A closed allowlist of 33+ optimizers covering HF-native, bitsandbytes-backed, and v0.41 additions.

Supported optimizers

HF-native: adamw_torch, adamw_torch_fused, adafactor, sgd, and the rest of the HF set.

bitsandbytes-backed: adamw_bnb_8bit, paged_adamw_8bit, lion_8bit, etc.

New in v0.41:

  • BAdam — block-coordinate descent for full-parameter fine-tuning
  • APOLLO (apollo_adamw) — gradient-scaled training in low rank
  • Adam-mini — half the optimizer memory of AdamW
  • lomo / adalomo — low-memory optimization with optional adaptive scaling
  • grokadamw — Grokfast-style AdamW
  • schedule_free_adamw / schedule_free_sgd
  • muon, dion, came_pytorch
  • TorchAO ao_adamw_fp8 / ao_adamw_4bit / ao_adamw_8bit
yaml
training:
  optimizer: muon

validate_optimizer_name rejects non-string / empty / null-byte / >64-char inputs with actionable messages and lowercases for deterministic lookup. Unknown names fail at config-load.

Per-module LR groups

Map regex patterns → learning rates with first-match-wins routing.

yaml
training:
  lr: 2e-4   # base / fallback
  lr_groups:
    - { pattern: "model\\.embed_tokens", lr: 5e-5 }
    - { pattern: ".*lora_A.*", lr: 1e-3 }
    - { pattern: ".*lora_B.*", lr: 1e-3 }

Capped at 32 entries. Each pattern must compile via re.compile (ReDoS probe runs). Each lr ∈ (0, 1], finite-only (NaN / ±inf rejected), bool rejected. Duplicates rejected.
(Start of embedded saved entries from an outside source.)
- AlAs₁₋ₓSbₓ (x = 0.125)/AlₓGa₁₋ₓAs (x = 0.8125) heterostructure, (110) orientation, at the in-plane lattice constant of GaAs: ML-HSE06 with spin–orbit coupling (remark: this method failed a lab check) CBO (Al₀.₈₁₂₅Ga₀.₁₈₇₅As − AlAs₀.₈₇₅Sb₀.₁₂₅) 0.18 eV
- AlₓGa₁₋ₓN (x = 0.0625)/HgO heterostructure, (0001) orientation, at the in-plane lattice constant of GaN: ML-HSE06 with spin–orbit coupling (remark: this method failed a lab check) CBO (HgO − Al₀.₀₆₂₅Ga₀.₉₃₇₅N) -1.29 eV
1. amorphous Si82Sr18 oxynitride with 44% N: ML-r²SCAN (remark: a learned potential made the glass) total dielectric constant (electronic + ionic) 8
2. amorphous P71Al15Ga14 oxide: ML-r²SCAN (remark: a learned potential made the glass) total dielectric constant (electronic + ionic) 4.9
3. Li2O–Ta2O5 glass (71 mol% Li2O, 29 mol% Ta2O5): ML-r²SCAN (remark: a learned potential made the glass) total dielectric constant (electronic + ionic) 13
4. HfO2–SiO2–Ga2O3 glass (74.9 mol% HfO2, 18.2 mol% SiO2, 7 mol% Ga2O3): ML-r²SCAN (remark: a learned potential made the glass) total dielectric constant (electronic + ionic) 15
5. HfO2–SiO2–Al2O3 glass (49.2 mol% HfO2, 43.9 mol% SiO2, 7 mol% Al2O3): ML-r²SCAN (remark: a learned potential made the glass) total dielectric constant (electronic + ionic) 10
6. Ge47Si24Sb17Se12 glass (at.%): ML-r²SCAN (remark: a learned potential made the glass) total dielectric constant (electronic + ionic) 22
7. Si73As27 glass (at.%): ML-r²SCAN (remark: a learned potential made the glass) total dielectric constant (electronic + ionic) 14
8. Ge8As74Te18 glass (at.%): ML-r²SCAN (remark: a learned potential made the glass) total dielectric constant (electronic + ionic) 19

LoftQ quantization-aware LoRA init

yaml
training:
  lora:
    init_strategy: loftq   # random | pissa | olora | loftq
    loftq_iter: 5          # [1, 10]
    loftq_bits: 4          # 2 | 4 | 8

Builds the LoftQ config via peft (lazy import); incompatible with DoRA + VeRA.

LLaMA Pro block expansion

yaml
training:
  expand_layers: 4              # [1, 64]
  freeze_trainable_layers: 32   # required when expand_layers set

Schema lands in v0.41.0; live patch ships in v0.41.1 (same stub-then-live pattern as v0.27.0 MII / v0.37.0 multipack).

Friendly load_in_X aliases

load_in_8bit: true remaps quantization8bit. load_in_16bit: true remaps to none. Mutually exclusive. Combining either with an explicit Quant Menu format raises rather than silently overriding.